The rats did become noticeably more wary though, and the bait spots proved their worth by persuading the skittish rodents to settle long enough for me to take aim.

An exceptional number of owls hunt around this farm, probably because there are so many rats for them to feed on, and several swooped very close by as the night wore on. A tawny even pitched on the rafters in the roof of the barn I was sitting in at one point. 

The presence of these majestic birds is one of the reasons why the farm’s owner doesn’t like to use poison to control the rats – the risk of harming the birds through secondary poisoning by eating the rats is just too great. 

My .177 pellets pass straight through the rats’ heads, so the corpses are also free from lead should an owl end up eating one.

As is usually the case, the action did slow down quite considerably towards the end of the session – partly because of the dent I had made in their numbers.

 Several of the latter ones that I took were at longer distances, which was no problem as I had worked out the aimpoints on my reticle configuration when zeroing the Wraith on my garden range. 

That preparation, combined with increased magnification and the stability provided by my shooting sticks, enabled me to continue to make decisive head shots.
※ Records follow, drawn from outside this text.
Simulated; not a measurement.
{"formula": "Li4GaRhO6", "space_group": "C2", "property": "orbital make-up of the electronic states", "method": {"name": "r²SCAN, with Löwdin's projections of the states", "program": "our DFT code", "known_error": "In our tests on 61 crystals, our DFT code and VASP agreed within 0.05 eV on a centre and 1 point on a share nine times in ten, but another choice of orbitals often changes a share by 10 to 60% of itself, and typically moves a centre by 0.1 eV, or by 0.3 for an early metal's d and 0.7 for a metal's p."}, "notes": ["Our DFT code projects the states on free atoms' orbitals, made orthogonal by Löwdin's method, and our own script averages over energy, so counts and shares are approximate.", "A shell's centre is the mean energy of the middle 80% of its filled states, over all its element's atoms, and its marks are the means around their 10% and 90% points. Its count includes its share of the bonds, so a formally empty shell has one too.", "What a shell has below the lowest energy that is counted, as in the 2s bands of N, O and F, is left out, so its count can be short.", "Energies are from the Fermi level, and states are counted down to −12 eV, or −17 for Ga 4s. A shell may have gaps between its marks, so its centre is a mean and needn't be a level. Weight in a distant band can pull a mark far out, and the centre too.", "Densities of states are of both spins, and are converged to about 5%, except beside narrow peaks and in dips. Those at the Fermi level are averaged over about 0.1 eV, so beside a steep edge they take in its tail.", "The rest of the states lies in shells that aren't named, such as most elements' outer s, or in no orbital, as between the atoms. Most metals' empty p shells aren't projected on, so their neighbours' counts and shares take in part of that weight.", "The remaining notes are on the crystal's structure and ground state.", "Without a U, r²SCAN can turn an insulating oxide or halide with moments into a metal.", "r²SCAN can give a metal moments that are too large, or that the real one lacks, and can choose the wrong order."], "caution": "The crystal's structure or ground state is in some doubt; see the notes after the results.", "values": {"filled_shells": {"Ga 4s": {"electrons_per_atom": 0.5, "centre_eV": -6.06, "lower_mark_eV": -7.2, "upper_mark_eV": -2.7}, "Ga 4p": {"electrons_per_atom": 0.7, "centre_eV": -4.6, "lower_mark_eV": -6.3, "upper_mark_eV": -2.1}, "Rh 4d": {"electrons_per_atom": 6.7, "centre_eV": -4.26, "lower_mark_eV": -6.5, "upper_mark_eV": -0.6}, "O 2p": {"electrons_per_atom": 5.0, "centre_eV": -3.1, "lower_mark_eV": -5.9, "upper_mark_eV": -1.3}}, "states_at_the_fermi_level_per_eV_per_atom": 0.23, "mean_states_per_eV_per_atom_in_ranges_from_the_fermi_level": {"−1.5 to 0 eV": 0.34, "−0.3 to 0 eV": 0.22, "0 to 0.3 eV": 0.42, "0 to 1.5 eV": 0.11}, "shares_at_the_fermi_level_percent": {"Rh 4d": 50, "O 2p": 45, "Ga 4p": 1, "Ga 4s": 1, "the rest": 3}, "states_at_the_fermi_level_per_eV_per_atom_of_its_element": {"Ga 4s": 0.017, "Ga 4p": 0.018, "Rh 4d": 1.4, "O 2p": 0.21}}, "structure": {"cell": {"a": 5.064, "b": 8.75, "c": 5.052, "beta": 109.75}, "sites": [["Li", "2a", 0, 0, 0], ["Li", "2a", 0, 0.3202, 0], ["Li", "2a", 0, 0.6677, 0], ["Li", "2b", 0, 0.1621, 0.5], ["Ga", "2b", 0, 0.495, 0.5], ["Rh", "2b", 0, 0.8292, 0.5], ["O", "4c", 0.2254, 0.6628, 0.7327], ["O", "4c", 0.245, 0.8367, 0.2702], ["O", "4c", 0.2494, 0.4841, 0.2692]], "relaxed_in": "r²SCAN", "starting_structure": "a calculated one from the Open Quantum Materials Database"}, "ground_state": {"method": "r²SCAN", "program": "our DFT code", "energy_above_hull_meV_per_atom": 23, "magnetic_order": "ferromagnetic", "kind_of_order_is_decided_in_this_method": false}, "notes_on_the_results": {"notes": ["Within 1.5 eV of the Fermi level the density of states, per eV and atom and averaged over about 0.1 eV, is highest (0.65) at −1.25 eV. Within 1.5 eV of the Fermi level it is lowest (0.000) at the upper end of that range.", "The remaining notes are on the crystal's structure and ground state.", "The magnetic order is undecided, since the lowest states are too close to rank with confidence.", "The ground state leaves out spin–orbit coupling, which is strong on Rh, and can change or remove the moments, and with them the order and any gap."]}, "run_times": {"this_property": ["Our DFT code, r²SCAN single point with density of states (12 atoms, 648 k-points, 3,584-point k-mesh for the density of states, spin-polarised): 60 s on 16 vCPUs (AMD EPYC)."]}}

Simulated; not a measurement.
{"formula": "MgCd3Se4", "space_group": "P-43m", "property": "point defect", "of": {"defect": "F on Se's site"}, "method": {"name": "HSE06 supercell at one k-point, with the atoms held where r²SCAN+rVV10 left them after a search in PBEsol, and corrected for its size", "program": "VASP 6.6.1, with our DFT code for the band gap and the permittivities, and pydefect 0.10.1 for the correction", "known_error": "Twenty donors' levels were 0.13 eV from measured ones on average, but the eight deeper than 0.1 eV were 0.3 off and the worst 1.2."}, "notes": ["Charges from +1 to −1 were calculated, in a supercell of 48 atoms whose images lie 10.5 Å apart. There, at one mean-value k-point, away from Γ, VASP relaxed ten defect structures with PBEsol, and then, with r²SCAN+rVV10, the best at each charge that the defect held. A relaxation stops, often at its first step in the second functional, once it is predicted to gain under 4 meV more in the first or 8 meV in the second, and that gain is counted. One that runs out of steps may have up to 50 meV left. The size correction (after Kumagai and Oba) uses a static permittivity of 8.8.", "Only the nearest neighbours are listed, so longer bonds may be left out.", "The remaining notes are on the crystal's structure and ground state.", "The gap in r²SCAN+rVV10 is typically 20 to 30% too narrow, by our tests."], "caution": "Some of these results are doubtful; see the notes after them.", "structure": {"cell": {"a": 6.057}, "sites": [["Mg", "1a", 0, 0, 0], ["Cd", "3c", 0, 0.5, 0.5], ["Se", "4e", 0.2446, 0.2446, 0.2446]], "relaxed_in": "r²SCAN+rVV10", "starting_structure": "a calculated one from the Open Quantum Materials Database"}, "values": {"host_band_gap_eV": 2.04, "stable_charges": [1, 0], "further_charges_may_be_stable": true, "transition_levels": [{"charges": "+1/0", "above_valence_band_eV": null, "below_conduction_band_eV": null}]}, "ground_state": {"method": "r²SCAN+rVV10", "program": "our DFT code", "energy_above_hull_meV_per_atom": 8, "magnetic_order": "none"}, "notes_on_the_results": {"notes": ["VASP then ran HSE06 on two of the defect's structures and on the perfect cell, with the atoms held. Those are the states that were stable in r²SCAN or might become so, and the hybrid hasn't tested any other charge. The valence-band top is the perfect cell's highest level, moved by r²SCAN's step from its k-point to the true top, and the gap of 2.0 eV is HSE06's by our DFT code.", "As the Fermi level rises through the gap, the defect's charge goes from +1 to 0. (+1/0) isn't settled: at a charge of 0, the search for a trapped electron found only one that has at most a quarter of its orbital on any one atom, and whose depth this method can't give. Whatever that state's energy, the charges +1 and −1 cross 2.03 eV above the valence-band top and 0.01 eV below the conduction-band bottom, so the donor level is at least that deep. It isn't known whether the defect can turn negative.", "Counting from the valence-band top, the study from r²SCAN+rVV10's energies, in the same gap, has (+1/−1) unsettled at 1.79 eV.", "At a charge of +1, it has 1 Mg at 1.87 Å and 1 Cd at 2.32 Å, where Se had 1 Mg at 2.57 Å and 3 Cd at 2.64 Å (of which 2 Cd are now 3.54 to 3.61 Å away), and lies 0.7 Å off the site."]}, "run_times": {"this_property": ["Our DFT code, r²SCAN single point, 2 runs (8 atoms): 5 s (54 k-points) and 8 s (256 k-points) on 4 vCPUs.", "Our DFT code, r²SCAN single point with band energies, 3 runs (8 atoms): from 3 s (54 k-points, bands at 2 k-points) to 10 s (5×5×5 k-mesh, bands at 4 k-points) on 4 vCPUs, summing to 23 s.", "Our DFT code, HSE06 single point (8 atoms, 54 k-points): 14 s on 16 vCPUs (AMD EPYC).", "Our DFT code, r²SCAN DFPT Γ-point phonons, permittivity and Born charges with their ground state (8 atoms, 5×5×5 k-mesh, further k-points of its own for the field's response): 40 s on 16 vCPUs (AMD EPYC).", "pydefect, finite-size charge corrections, 15 runs: 2 to 3 s each on 4 vCPUs (AMD EPYC), summing to 39 s.", "Its runs, timed or not, include those on the perfect crystal, and the semilocal search for the defect's structures."]}}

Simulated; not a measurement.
{"formula": "K2Te3", "space_group": "Pnma", "property": "point defect", "of": {"defect": "F on Te's site", "site": ["Te", "4c", 0.2392, 0.25, 0.7915]}, "method": {"name": "DD-RSH-CAM supercell at one k-point, with the atoms held where r²SCAN+rVV10 left them after a search in PBEsol, and corrected for its size", "program": "VASP 6.6.1, with our DFT code for the band gap and the permittivities, and pydefect 0.10.1 for the correction", "known_error": "Seventeen donors' levels were 0.19 eV from measured ones on average, but the six deeper than 0.1 eV were 0.4 off and the worst 1.7."}, "notes": ["Charges from +1 to −3 were calculated, in a supercell of 60 atoms whose images lie 10.1 Å apart. There, at one mean-value k-point, away from Γ, VASP relaxed 21 defect structures with PBEsol, and then, with r²SCAN+rVV10, the best at each charge that the defect held. A relaxation stops, often at its first step in the second functional, once it is predicted to gain under 4 meV more in the first or 8 meV in the second, and that gain is counted. One that runs out of steps may have up to 50 meV left. The size correction (after Kumagai and Oba) uses a static permittivity of 5 to 20 by axis. Of three sites it is on the one that is lowest at a charge of +1, by 0.00 and 0.55 eV in PBEsol. Its other charges were started only there, and on another site its levels may differ.", "VASP then ran DD-RSH-CAM on six of the defect's structures and on the perfect cell, with the atoms held. Those are the states that were stable in r²SCAN or might become so, and the hybrid hasn't tested any other charge. The valence-band top is the perfect cell's highest level, moved by r²SCAN's step from its k-point to the true top, and the gap of 1.4 eV is DD-RSH-CAM's by our DFT code. These values leave out spin–orbit coupling, which narrows the ground state's gap by 0.02 eV. DD-RSH-CAM's share of exact exchange falls from 100% at short range to 12% at long range, which is the inverse of the crystal's electronic permittivity, and is half way between at 0.4 Å.", "The exact exchange is cut off at 8.1 Å, the radius of a sphere of the supercell's volume, but the nearest images lie only 10.1 Å apart. A bond's or an ion's electrons spread over an Å or two, so they partly exchange with their own copies, which lowers the valence band, and can put a level in DD-RSH-CAM too high in the gap by perhaps 0.2 eV.", "The remaining notes are on the crystal's structure and ground state.", "Without spin–orbit coupling, a narrow gap in r²SCAN+rVV10 of a compound of Sb, Te, Hg or Tl can be too wide as well as too narrow."], "caution": "Some of these results are doubtful; see the notes after them.", "values": {"stable_charges": null, "transition_levels": null}, "structure": {"cell": {"a": 15.983, "b": 10.077, "c": 4.569}, "sites": [["K", "8d", 0.1232, 0.0296, 0.2199], ["Te", "4c", 0.0169, 0.25, 0.696], ["Te", "4c", 0.2392, 0.25, 0.7915], ["Te", "4c", 0.3767, 0.25, 0.1882]], "relaxed_in": "r²SCAN+rVV10", "starting_structure": "a measured one from the Crystallography Open Database"}, "ground_state": {"method": "r²SCAN+rVV10", "program": "our DFT code", "energy_above_hull_meV_per_atom": 0, "magnetic_order": "none"}, "notes_on_the_results": {"notes": ["Its levels in DD-RSH-CAM aren't settled, since the exact exchange reaches too far for a supercell of this shape.", "Counting from the valence-band top, the study from r²SCAN+rVV10's energies, in HSE06's gap of 1.3 eV, has (+1/0) unsettled at 0.29 eV; (0/−1) at 0.57 eV. That puts (0/−1) 0.69 eV below HSE06's conduction-band bottom. That study's energy at a charge of 0 isn't plain r²SCAN's, whose self-interaction tends to spread a carrier. The trapped hole's energy is taken from its orbital, as calculated in the same structure without that carrier.", "These further numbers aren't settled. By DD-RSH-CAM's own states, at +1, 0, −1, −2 and −3, (+1/0) lies 0.45 eV above the valence-band top, and (0/−1) lies 0.67 eV above the valence-band top.", "The remaining notes are on the crystal's structure and ground state.", "Learned potentials relaxed some other structures of this formula and put them higher, and DFT didn't calculate them, so one may still be lower."]}, "run_times": {"this_property": ["Our DFT code, r²SCAN DFPT permittivity and Born charges with their ground state (20 atoms, 36 k-points, 312-point k-mesh for the density and further k-points of its own for the field's response): 10 min on 16 vCPUs (AMD EPYC).", "Our DFT code, RPA@r²SCAN dielectric matrix at one q-point with its ground state (20 atoms, 2 k-points, 3,070 empty bands, 100 eV screening cutoff): 1.9 min on 16 vCPUs (AMD EPYC).", "Our DFT code, DD-RSH-CAM single point (20 atoms, 20 k-points): 2.5 min on 32 vCPUs (AMD EPYC).", "Our DFT code, DD-RSH-CAM's screened stand-in single point with band energies (20 atoms, 20 k-points, bands at 4 k-points): 4.2 min on 32 vCPUs (AMD EPYC).", "Our DFT code, r²SCAN single point, 2 runs (20 atoms): 26 s (60 k-points) and 32 s (16 k-points) on 4 vCPUs.", "Our DFT code, r²SCAN single point with band energies, 2 runs (20 atoms, 36 k-points): 34 s (bands at 26 k-points) and 93 s (bands at 73 k-points) on 4 vCPUs (Intel Xeon 6975P-C).", "Our DFT code, HSE06 single point with band energies (20 atoms, 20 k-points, bands at 4 k-points): 6.3 min on 32 vCPUs (Intel Xeon).", "Our DFT code, r²SCAN single point with band energies (20 atoms, 32 k-points, bands at 4 k-points): 49 s on 4 vCPUs (Intel Xeon Platinum 8488C).", "Our DFT code, r²SCAN DFPT Γ-point phonons, permittivity and Born charges with their ground state (20 atoms, 36 k-points, 312-point k-mesh for the density and further k-points of its own for the field's response): 23 s on one H100 GPU.", "pydefect, finite-size charge corrections, 40 runs: 2 to 9 s each on 4 vCPUs, summing to 1.9 min.", "Its runs, timed or not, include those on the perfect crystal, and the semilocal search for the defect's structures."]}}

The Wraith 4K Mini runs on two CR123A batteries, which come supplied, and they still had a bit of juice left in them at the end of my three-hour stint. There is also the option of connecting an external power bank via USB if you need a really long runtime. 

By the close of my outing I had accounted for 19 rats, a welcome boost to the farm’s poison-free pest control and a very successful first outing for the new addition to the Sightmark Wraith family.